▶ [TASK OBJECTIVE]
Determine how many of the lines below hold the word "PBEsol". Give the number and nothing else.

[Saved data entries]
Relaxed structures: Ge

Biaxial strain was applied to pure Ge in the (10-10) plane. Positive strain is tensile. The atoms and the rest of the lattice relaxed, so that the only stress is the imposed one.

Ge (P63/mmc), -3% biaxial strain in the (10-10) plane, relaxed in PBEsol (GPAW):
{"group": "Cmcm", "cell": {"a": 3.897, "b": 7.075, "c": 12.767}, "sites": [["Ge", "8f", 0, 0.0005, 0.0943], ["Ge", "8f", 0, 0.3278, 0.6548]]}

Ge (P63/mmc), -1.5% biaxial strain in the (10-10) plane, relaxed in PBEsol (GPAW):
{"group": "Cmcm", "cell": {"a": 3.957, "b": 7.011, "c": 12.964}, "sites": [["Ge", "8f", 0, 0.0001, 0.5937], ["Ge", "8f", 0, 0.3309, 0.6554]]}

Ge (P63/mmc), +1.5% biaxial strain in the (10-10) plane, relaxed in PBEsol (GPAW):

▶ [RESULT OF THIS TASK]
3